She also took every opportunity she could to emphasize that she had once been an adjunct. Of course, the part she didn't tell people was that her husband had a well-paying job and her kids were grown when she started graduate school.
She's not the only one who flashed the "I was an adjunct, too!" credential. In fact, the more power and privilege a faculty members brought to, and gained from, the academic world, the more they are likely to remind you that, like you, they toiled away in large sections of introductory and remedial courses for a risible pittance. Such faculty members never tell you is that their "adjunct" experiences consisted of moonlighting while they were graduate or teaching assistants. Or, like the prof I mentioned, their spouses, partners, family members or friends housed and fed them while they were working in the academic sweatshops. They may also have had family money in their pockets and purses, or waiting for them in trusts.
These days, it's a joke to say, "Some of my best friends are..." The academic world hasn't caught up. Some profs still say things like that. Or, if you're on the LGBT spectrum, they simply must let you now that they have brothers or sisters who are, too. What that means, of course, is that they will use it against you.

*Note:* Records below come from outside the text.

Estimates, from a fitted model

For each compound: ML-estimated heat of formation [eV/atom]; ML-estimated thermal conductivity [W/mK]; ML-estimated Young's modulus E [gigapascals]; ML-estimated bulk modulus B [GPa]
Cs2MnCl2Br2, -1.9 0.69 20.1 17.6
KH2BrO, -1.4 1.2 21.2 16.5
Ca5P3, -1.2 3.1 71 50.0
K2Ca4Ge8O21, -2.4 2.5 101 83
PbS2, -0.36 1.5 63 56
Cd2C3, 0.50 12 102 83
Cu2PdS3, -0.29 4.5 67 86
Fe3As, -0.13 8 136 121
HfCo3, -0.31 31 166 179
K6InSe4Cl, -1.4 0.9 25.2 19.7
K2SnF6, -3.0 2.6 34.3 26.3
CuAu2F8, -1.3 1.5 34.9 24.3
MgSeO4, -1.7 5.2 111 62
Mg(GaH4)2, 0.00 4.4 19.2 11.8
CaLu2Br8, -2.2 0.9 23.3 18.0
Cr2Bi, 0.12 6.5 83 74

But back to their former status as adjuncts: When they become chairs and coordinators, they carry on the dirty work of their administrations by employing adjuncts. In other words, they are participating in an exploitative system. Nearly all chairs and coordinators have tenure. So why don't they speak up against the way this system wastes the talent and lives of so many people?
Really, I get tired of hearing them express faux sympathy for adjuncts. I also get sick of them talking about their support for Occupy Wall Street or a student uprising in Myanamar or some such place when they refuse to acknowledge their own complicity in maintaining,and profiting from, an underclass they have helped to create.
That is what adjuncts are: the underclass of education. You can't improve your lot in life by remaining in an underclass; the only hope you have is to get out of, and away from, it. That, I believe, is what I will do at the end of this academic year. It may well mean, at least for a time, more hardship than I have now. But, as best as I can tell, there simply is, if you'll indulge me a cliche, no light at the end of this tunnel.
One of the adjunct colleagues with whom I shared my thoughts about quitting had a temporary (for two years) full-time position much like the one I had at York. She says things like, "You shouldn't give up!" and "You never know what will happen." What she doesn't understand is that she is an a much better position than I am to continue in academia: She is much younger and her mother recently retired as a professor at the college. As for the full-timer, she is on tenure track, has never worked as an adjunct, and therefore simply does not understand my situation. I hope she never has to be in anything like it.